Representing the “post-drama theater” movement and scheduled as the opening performance of the festival is the work Here’s Looking at You, Social Context of Delusion! by the nonconformist German theater figure René Pollesch. Other works include She She Pop’s Testament, in which the actresses’ actual fathers appear on stage for a dialogue of the generations based on King Lear, and Life and Times: Episode 1 by one of America’s most talked about theater companies, Nature Theater of Oklahoma.

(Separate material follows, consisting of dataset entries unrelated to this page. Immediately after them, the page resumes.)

platinum digermanide(010) surface [#58], 12.4 Å thick film
functional: SevenNet-0 (machine-learned potential)
γ$_{surf}$: 0.79 J m-2

Cd$_{2}$S$_{3}$Te$_{2}$Zn$_{3}$(11$\bar{2}$0) surface [#160], 6.3 Å thick film
functional: PET-OMat-S (machine-learned potential)
γ$_{surf}$: 0.18 J m-2

N$_{3}$Ti$_{2}$Zr(001) surface [#71], 9.3 Å thick film
functional: GGA-PBE
γ$_{surf}$: 2.67 J m-2

InAl2P3 [P3m1], (11-20) surface, 6.0 Å film
functional: GGA-PBE
γ$_{surf}$: 0.79 J m-2

L10 NiCu [P4/mmm], (101) surface, 12.0 Å film
functional: PET-MAD-S 1.6 (machine-learned potential)
γ$_{surf}$: 1.98 J m-2

tantalum pentoxide(010) surface [#65], 19.5 Å thick film
functional: GGA-PBEsol
γ$_{surf}$: 0.75 J m-2

δ-titanium nitride(110) surface, 5.9 Å thick film
functional: GGA-PBE
remark: doubtful: it includes the strain energy of another functional's geometry
γ$_{surf}$: 2.70 J m-2

AlAs$_{4}$GaIn$_{2}$(010) surface [#8], 4.2 Å thick film
functional: SevenNet-l3i5 (machine-learned potential)
γ$_{surf}$: 0.43 J m-2

Cu$_{2}$Ni(111) surface [#225], 12.7 Å thick film
functional: GGA-PBEsol
remark: doubtful: it includes the strain energy of another functional's geometry
γ$_{surf}$: 1.20 J m-2

N$_{2}$VW(10$\bar{1}$0) surface [#164], 7.3 Å thick film
functional: GGA-PBE
γ$_{surf}$: 2.16 J m-2

AgCs$_{2}$F$_{6}$Ga(110) surface [#225], 12.7 Å thick film
functional: PBE+D3
remark: doubtful: it includes the strain energy of another functional's geometry
γ$_{surf}$: 0.45 J m-2

fcc tin(110) surface, 8.4 Å thick film
functional: r²SCAN
γ$_{surf}$: 0.34 J m-2
observed: Sn (phase not stated): mean surface energy = 0.685 J/m² (at high temperature, zero creep)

One of the themes of this year’s festival is “Asian Contemporary” by Korean artists. The aim is to provoke thought about Asian contemporary-ness that breaks out of the conventions of the Western-based theories and science that have dominated the modern world. Works based on this theme span numerous genres and range from the documentary and lecture Crossroads+Asian Gothic by Park Chan-kyong, who asserts an interesting concept of Asian Gothic and explores this theme with a focus on a “national shaman,” a living cultural asset; and the work Through the Copper Looking Glass, Darkly by Tink Tank, which uses the historically prominent copper mirror of Central Asia as a medium for an anthropologically oriented exploration of differences between the West and Asia; to the work Ramen Ensemble, a work in which a mechanism critic and artists form an ‘ensemble’ with scientists to create a science performance.
Participating from Japan are Pijin Neji with the 2011 Festival/Tokyo award-winning work the acting motivation, Tetsuya Umeda’s waiting room, a work in which Umeda uses waste articles and daily commodities to create light, sound and movement in one-time performances, and a showing of Chim↑Pom’s From Super Rat to Real Times, a film that deals straight on with last year’s nuclear power plant accident in Fukushima, Japan.
Also on the program are numerous new works by young Korean artists including Ji-Sun Kim, creator of performative works and the next-generation choreographer Hyun-Joon Chang.
Post-performance talks and symposiums will focus on the five subjects of “Asian Contemporary,” “Post-drama Theater,” Japan’s Ten(10)nen Generation,” “Korea’s New Wave” and “The Shift in Center from Western to Non-Western.”

Festival Outline
Today’s Festival Bo:m was launched in 2007 as the “Spring Wave” with the aim of becoming a dynamic contemporary arts festival that values the spirit of experimentation and challenge and places the focus on discovering new artists in order to present. In 2008, the name was changed to Bom, which means both spring and seeing in Korean, and it has been organized since on an annual three-week schedule from March into April utilizing a variety of venues around Seoul. Amid today’s trend of contemporary arts to cross over the boundaries of the existing genres of dance, theater, art, music, film and performance, Festival Bo:m continues to explore and question the new trends of interdisciplinary arts. The festival’s director is Seong Hee Kim, who served as director of Modafe (International Modern Dance Festival).